I'm not great with this one, but I think that is because I work part time hours. That said, for this summer I have already set aside one week of cottage time, one week of professional training time, and one week for reconnecting with friends in Europe.
I have come to understand that I can only be helpful to others when I take time to recuperate. Rather than prolonging an illness unnecessarily, I now know that I heal faster when I take rest when I need to. While I hate cancelling client sessions, I am looking at it as modelling self-care to them.
I can't really speak to this one, as I have never worked in shifts. Hypothetically, I think I would be agreeable to taking on extra shifts in a reciprocal system, for extra income, or for a colleague in a dire situation. Ideally, I wouldn't want to take on extra shifts over a longer period of time, though.
I don't take business phone calls after hours, but I do answer emails on those nights I am on my computer anyway. When I am on vacation, I will set up an auto-responder and record a related intro on my voice mailbox. Generally, I am trying to return messages within 24 hours.
As I used to be in digital media, this is a hard one for me. My previous career required being online all the time, and while I have managed to cut down my screen time considerably, I acknowledge that I still spend a lot of time in digital environments. A strategy that has worked for me in this regard has been to be mindful of when my daughter is around and to curb my screen time around her.
As mentioned above, I am at the office every Saturday afternoon and on Tuesday evenings. Beyond that, I will only act on bursts of work energy when my child is asleep and my husband is busy otherwise.

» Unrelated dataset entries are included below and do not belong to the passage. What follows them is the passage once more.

Relaxed crystal structures

Pa3Mn2Al3 (C2/m), relaxed in r2SCAN:
{"group": "C2/m", "cell": {"a": 15.16, "b": 4.491, "c": 4.55, "beta": 97.13}, "sites": [["Pa", "2a", 0, 0, 0], ["Pa", "4i", 0.1679, 0, 0.5684], ["Mn", "4i", 0.2073, 0, 0.118], ["Al", "2d", 0, 0.5, 0.5], ["Al", "4i", 0.3645, 0, 0.9584]]}

Pa3Mn2Al3 (Cmcm), relaxed in r2SCAN:
{"group": "Cmcm", "cell": {"a": 4.62, "b": 9.981, "c": 14.05}, "sites": [["Pa", "8f", 0, 0.412, 0.1107], ["Pa", "4c", 0, 0.2076, 0.25], ["Mn", "8f", 0, 0.7107, 0.1015], ["Al", "8f", 0, 0.1126, 0.046], ["Al", "4c", 0, 0.8943, 0.25]]}

HfTi2Mn (Immm), relaxed in r2SCAN:
{"group": "Immm", "cell": {"a": 3.103, "b": 4.584, "c": 9.245}, "sites": [["Hf", "2a", 0, 0, 0], ["Ti", "4j", 0.5, 0, 0.2892], ["Mn", "2c", 0.5, 0.5, 0]]}

HfTi2Mn (F-43m), relaxed in r2SCAN:
{"group": "F-43m", "cell": {"a": 6.58}, "sites": [["Mn", "4a", 0, 0, 0], ["Ti", "4b", 0.5, 0.5, 0.5], ["Ti", "4c", 0.25, 0.25, 0.25], ["Hf", "4d", 0.75, 0.75, 0.75]]}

For my own convenience, I use only one mobile phone for work and private matters alike, and I used to use only one email address for both until recently, too. Now that I do have a separate work email address - this one! - I made sure that work emails are *not* pushed through to my phone. With the exception of appointment booking notifications (which I set up to go to my private address for ease of planning) I only check my work email at my desk.
How do you maintain appropriate professional boundaries?
Here are a couple more strategies that might be helpful in this respect:
Ideas For Improved Boundary Setting
Reassess your boundaries weekly
Stay true to yourself by honouring your personal needs
Put everything in your calendar and do as it says
Use positive self-talk
Consult around these issues with a colleague, supervisor, mentor or coach - sometimes it's just easier to talk things through
As per usual, I hope this email was useful to you.